On Sunday, I was invited to a birthday brunch. It wasn't actually for myself as most people don't know about it. My friend did a birthday dinner for a mutual friend back in November. Now, it was the latter's husband who was the recipient of a celebration.
Like last time, the generous appetizer spread of figs, charcuterie, cheese, and other small eats was enough. But there were also entrees of siu mai, chicken and potatoes, beans, and a beef bread lasagna. After a brief break, we had desserts of fresh longan, a fruit mix of pineapple, kiwis, and lychee, and a home-made Biscoff cheesecake.
Throughout the meal, the teenagers from both households were asked about their braces, schooling (math, science, art, drama), and after-school activities (speed skating, hockey, rugby, and so on). It was both timeless (this happened back in the day) but also modern (social media and smartphones). I had little to contribute because I had no progeny myself and as for my own childhood, I grew up poor and didn't experience any of those things. Even my high school offered nothing but the basics.
The family vacation tales were also a bit foreign to me. Cruise ships didn't sound appealing and neither did shopping in Japan. But there were some interesting stories: a French canal cruise on a small river barge and a 100 km excursion (up to Tombstone Provincial Park) on the majestic 740 km Dempster highway in the Yukon. I could see myself doing both, but while booking a slow cruise along an idyllic countryside is straightforward, the logistics of an Arctic car trip would be hard for non-driver like me to solve.
During my 2-hour commute home (public transit on Sunday in Ottawa is not for the weak), I thought about my own birthday celebrations. I prefer spending it alone and in fact, there has been only 1 communal one for myself. As a child, my family didn't have the money for them. As an adult, there were two on the same day during my last year in University. The lunch outing was among a small group of friends from my program and dinner was with a closer group that included my crush.

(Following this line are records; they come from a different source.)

{"compound": "Nb3Mo2Ru", "system": "(010) film, about 14 Å thick ({110} on the underlying cubic axes)", "method": "DFT-HSE06", "calculated band gap [eV]": 0.0}
{"compound": "Ba₂FN₂", "space_group": "C2/c, #15", "method": "DFT-PBEsol", "calculated band gap [eV]": 0.0}
{"compound": "Pb₃Se₄Sn", "space_group": "Cm, #8", "method": "DFT-HSE06", "calculated band gap [eV]": 0.2}
{"compound": "Ge₃Sn₂Te₅", "space_group": "Cm, #8", "system": "(010)-oriented surface, 6.4 Å film", "method": "DFT-PBEsol", "calculated band gap [eV]": 0.3}
{"compound": "Hf₂Zr₇", "space_group": "P6̄2m, #189", "system": "(101̄0)-oriented surface, 22.4 Å film", "method": "DFT-PBEsol", "calculated band gap [eV]": 0.0}
{"compound": "AsSeTa", "space_group": "Immm, #71", "method": "DFT-HSE06", "calculated band gap [eV]": 0.0}
{"compound": "Mg₂Te₅Zn₃", "space_group": "I4̄m2, #119", "system": "(100)-oriented surface, 4.4 Å film", "method": "DFT-r2SCAN", "calculated band gap [eV]": 2.8}
{"compound": "Ir2PdGa3", "space_group": "P4/mmm", "system": "(110) surface, 8.2 Å film", "method": "DFT-HSE06", "calculated band gap [eV]": 0.0}
{"compound": "Li₂NaSb", "space_group": "Fm3̄m, #225", "system": "(110)-oriented surface, 21.5 Å film", "method": "DFT-HSE06", "calculated band gap [eV]": 1.4}
{"compound": "Nb7Mo", "space_group": "I4/mmm", "system": "(100) surface, 4.6 Å film", "method": "r²SCAN+D3(BJ)-ATM", "calculated band gap [eV]": 0.0}
{"compound": "Fe₃Nb₂Zn₃Zr₄", "space_group": "C2/m, #12", "method": "vdW-DF-C09", "calculated band gap [eV]": 0.0}
{"compound": "Bi₂CaO₄", "space_group": "C2/m, #12", "system": "(001)-oriented surface, 18.3 Å film", "method": "SCAN", "calculated band gap [eV]": 2.2}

At the PBE+D3(BJ) level, SnSeTe in P$\bar{3}$m1 shows a V/N of 28.1 Å^3/atom.

At the PBEsol level, CdHgTe$_2$ in P3m1 shows a V/N of 34.5 Å^3/atom.

At the PBE level, pyrite-type PtSb2 in Pa-3 shows a V/N of 23.4 Å^3/atom. Experiment gives it a volume of 22.28 Å³/atom (diffraction).

At the vdW-DF-cx level, MgZnSSe in R3m shows a V/N of 23.3 Å^3/atom.

At the PBEsol level, LiMnF$_3$ in Pm$\bar{3}$m shows a V/N of 13.7 Å^3/atom.

At the PBE level, SnBi$_2$Te$_4$ in I$\bar{4}$m2 (+0.5% uniaxial strain along [001]) shows a V/N of 36.1 Å^3/atom.

At the PET-MAD-S 1.6 (machine-learned potential) level, AgBeN in P2$_1$/c shows a V/N of 11.6 Å^3/atom.

According to GFN1-xTB (tight binding), W$_3$MoS$_8$ in P$\bar{6}$m2 (-1.5% biaxial strain in the (0001) plane) has a V/N of 16.7 Å^3/atom.

At the PBEsol+D3 level, ilmenite cadmium metastannate (-0.5% biaxial strain in the (0001) plane) shows a V/N of 13.0 Å^3/atom.

At the r2SCAN level, ThAl$_2$C in R$\bar{3}$m shows a V/N of 19.6 Å^3/atom.

According to PBE, Sr$_2$TiPbO$_6$ in P4/mmm (at 3 GPa) has a V/N of 13.7 Å^3/atom.

According to PBE, Na$_2$ZnMnO$_4$ in P$\bar{6}$m2 has a V/N of 13.2 Å^3/atom.

According to PET-MAD-S 1.6 (machine-learned potential), rock-salt vanadium carbide in Fm$\bar{3}$m (at 15 GPa) has a V/N of 8.4 Å^3/atom. As measured, VC (Fm-3m) at ambient pressure has a volume of 9.14 Å³/atom (diffraction).

At the PET-OMAD-S (machine-learned potential) level, InGaN$_2$ in I$\bar{4}$2d shows a V/N of 13.3 Å^3/atom.

At the Stillinger-Weber (force field) level, Zn$_2$Hg$_2$S$_3$Se in Pmm2 (+1.6% uniaxial strain along [100]) shows a V/N of 23.3 Å^3/atom.

According to r2SCAN, rock-salt RbCl in Fm-3m has a V/N of 36.1 Å^3/atom. Experiment gives it a volume of 35.60 Å³/atom (diffraction).

At the MACE-MPA-0 (machine-learned potential) level, Sr$_3$Ti$_2$HfO$_9$ in P4/mmm shows a V/N of 12.9 Å^3/atom.

According to MACE-MPA-0 (machine-learned potential), Ca2Cd6SiGe in P4mm has a V/N of 24.6 Å^3/atom.

At the MACE-MPA-0 (machine-learned potential) level, Zn2SSe in R-3m shows a V/N of 17.9 Å^3/atom.

At the PET-OMAD-S (machine-learned potential) level, ZrNb$_7$N$_8$ in C2/m (-1% biaxial strain in the (010) plane) shows a V/N of 10.6 Å^3/atom.

According to revPBE, titanium dioxide-II has a V/N of 10.7 Å^3/atom. Experimentally, TiO2 (P42/mnm) has a volume of 10.41 Å³/atom (diffraction).

At the r2SCAN level, SrC$_2$N$_2$Se$_2$ in C2/c shows a V/N of 20.9 Å^3/atom.

According to GFN1-xTB (tight binding), AlB$_5$P$_6$ in Amm2 (at 1.5 GPa) has a V/N of 16.4 Å^3/atom.

According to rSCAN, Mg$_4$Ag$_3$Au in Im$\bar{3}$m (-2.25% biaxial strain in the (001) plane) has a V/N of 17.6 Å^3/atom.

Within r2SCAN meta-GGA, an O(N) center in zinc-blende BN (defect charge of +1) is found to have an average partial charge from Bader analysis of 4 boron atoms 1.6 Å away from the defect center of 2.23 e and an average partial charge from Bader analysis of 12 nitrogen atoms 2.5 Å away from the defect center of -2.20 e.
A B atom (bonded to 3 Cl, and to O of the surface) of intact adsorbed BCl3 on bare MgO(100) (coverage 0.71 per nm²) was studied in r²SCAN on r²SCAN+rVV10 geometries (remark: a bond of the surface opens), where its Bader atomic charge q(B) in the electronic ground state equals 2.12 e, its Bader charge of B with the core hole (hole charge included) equals 0.99 e and its extra electrons in the adsorbate's Bader volumes with the core hole relative to the ground state (overestimate of charge transfer) equals 0.49.
A B atom (in B2H6; bonded to 3 H, and to N and Ta of the surface) of reacted B2H6 (rearranged) on bare cubic TaN(100), distorted (coverage 0.65 per nm²) was studied in r²SCAN on r²SCAN+rVV10 geometries (remark: the thin slab distorts; the surface is metastable, as it has a lower form; other products may be lower), where its Bader atomic charge q(B) in the electronic ground state equals 1.89 e, its Bader charge of B with the core hole (hole charge included) equals 0.34 e and its extra electrons in the adsorbate's Bader volumes with the core hole relative to the ground state (overestimate of charge transfer) equals 1.00.
B on Al's site next to O on N's site in wurtzite AlN (space group P63mc) (charge +1, atom: B with 3 N at 1.53 Å, part of the defect) was studied in r2SCAN meta-GGA, where its ground-state q_Bader(B) equals 2.17 e.
Boron interstitial migration in cubic Ir (space group Fm-3m) (rate-limiting transition state for 3D diffusion, B adjacent to 4 Ir) was studied in r2SCAN meta-GGA, where its QTAIM atomic charge q(B) equals 1.05 e and its boron atomic volume V from Bader partitioning equals 3.9 Å^3.
A B atom (bonded to 3 Cl, and to O of the surface) of intact adsorbed BCl3 on Si(100)-(2×1), with one OH and one H on each dimer, and every OH on the same side of the row (coverage 0.85 per nm²) was studied in r²SCAN on r²SCAN+rVV10 geometries (remark: at best metastable, as a reacted form is lower), where its Bader atomic charge q(B) in the electronic ground state equals 2.13 e, its Bader charge of B with the core hole (hole charge included) equals 0.89 e and its extra electrons in the adsorbate's Bader volumes with the core hole relative to the ground state (overestimate of charge transfer) equals 0.39.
| Crystal | Symmetry | Case | Theory | Remark | Highest phonon wavenumber at q = 0 (without LO–TO splitting) [cm^-1] | expt. |
|---|---|---|---|---|---|---|
| BiTe (bismuth monotelluride) | Fm$\bar{3}$m | - | SevenNet-l3i5 (machine-learned potential) | without LO-TO splitting | 53 | BiTe (P-3m1): highest zone-centre phonon 128 cm⁻¹ (film, Raman at room temperature) |
| sphalerite zinc telluride | - | (001)-plane biaxial strain: +1.2% | SevenNet-0 (machine-learned potential) | without LO-TO splitting | 154 | unstrained ZnTe (zinc blende, F-43m): highest zone-centre phonon 177 cm⁻¹ (single crystal, 300 K, off-resonance Raman) |
| trigonal selenium | - | - | PBE+SOC | without LO-TO splitting | 230 | highest zone-centre phonon 236 cm⁻¹ (chain-structured selenium, powder, Raman spectroscopy) |
| Zn$_{2}$STe | R3m | uniaxial [0001] strain of +2.25% | r2SCAN meta-GGA | without LO-TO splitting | 286 | - |
| Al$_{4}$PSb$_{3}$ | P$\bar{4}$m2 | - | PET-MAD-S 1.6 (machine-learned potential) | without LO-TO splitting | 387 | - |
| Pb$_{5}$Sn$_{2}$S$_{5}$Se$_{2}$ | R3m | - | PET-OMAD-S (machine-learned potential) | without LO-TO splitting | 218 | - |
| Li2ZrWO6 | P4/m | - | DFT (PBEsol) | without LO-TO splitting | 874 | - |
| Bi$_{2}$PbSnO$_{6}$ | R$\bar{3}$ | - | MACE-MPA-0 (machine-learned potential) | without LO-TO splitting | 559 | - |
| GaSe (gallium(II) selenide) | - | two-dimensional crystal | PBE+D3(BJ) | without LO-TO splitting | 310 | - |
| NbFe$_{3}$ | Fm$\bar{3}$m | in the unit cell of NbW$_{3}$ | r2SCAN meta-GGA | without LO-TO splitting | 179 | - |
| SnPbGe$_{2}$ | Pmm2 | - | DFT (PBEsol) | without LO-TO splitting | 223 | - |
| WC-type niobium mononitride | - | - | r2SCAN meta-GGA | without LO-TO splitting | 534 | - |
| TiPb$_{2}$NbO$_{6}$ | Pmm2 | - | MACE-MPA-0 (machine-learned potential) | without LO-TO splitting | 566 | - |
| InLiO | P4/mmm | (001)-plane biaxial strain: +0.5% | DFT (PBE) | without LO-TO splitting | 358 | - |
| TiReB | Fmmm | - | MACE-MPA-0 (machine-learned potential) | without LO-TO splitting | 443 | - |
| rock-salt LuS | Fm-3m | - | DFT (PBE) | without LO-TO splitting | 275 | - |
| Na$_{2}$VNbO$_{6}$ | Fm$\bar{3}$m | - | DFT (PBEsol) | without LO-TO splitting | 917 | - |
| K$_{2}$PtBr$_{4}$ (potassium tetrabromoplatinate) | P4/mmm | (001)-plane biaxial strain: +2.4%, cell clamped out of plane | DFT (PBE) | without LO-TO splitting | 218 | unstrained K2PtBr4 (P4/mmm): highest zone-centre phonon 232 cm⁻¹ (vibrational spectroscopy) |
| ZrTiC$_{2}$ | C2/m | - | PET-OMAD-S (machine-learned potential) | without LO-TO splitting | 720 | - |
| InF$_{3}$ (indium(III) fluoride) | R$\bar{3}$c | external pressure of 10 GPa | r2SCAN meta-GGA | without LO-TO splitting | 617 | - |
| W2SeTe3 | P3m1 | -1.6% biaxial strain in the (0001) plane | PBE+D3(BJ) | without LO-TO splitting | 278 | - |
| Hg3Zn2S3Se2 | R3m | - | SevenNet-l3i5 (machine-learned potential) | without LO-TO splitting | 294 | - |
| La$_{2}$TiMoN$_{4}$ | P$\bar{6}$m2 | - | PET-MAD-S 1.6 (machine-learned potential) | without LO-TO splitting | 701 | - |
| PtIrAl | P3m1 | - | PET-OMat-S (machine-learned potential) | without LO-TO splitting | 403 | - |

Both were rather awkward. At the Mexican cantina, I didn't know my lunch buddies very well except that we went to the same classes and worked together on group projects. The evening meal at a "gastro-pub" was fine but it wasn't the romantic dinner between 2 lovers of my fantasy. So obviously the actual reality could only be bittersweet and disappointing. Since then, I've rather been relieved that only my mom sends me a congratulatory email on my birthday. Thanks but no candles or bonhomie for me.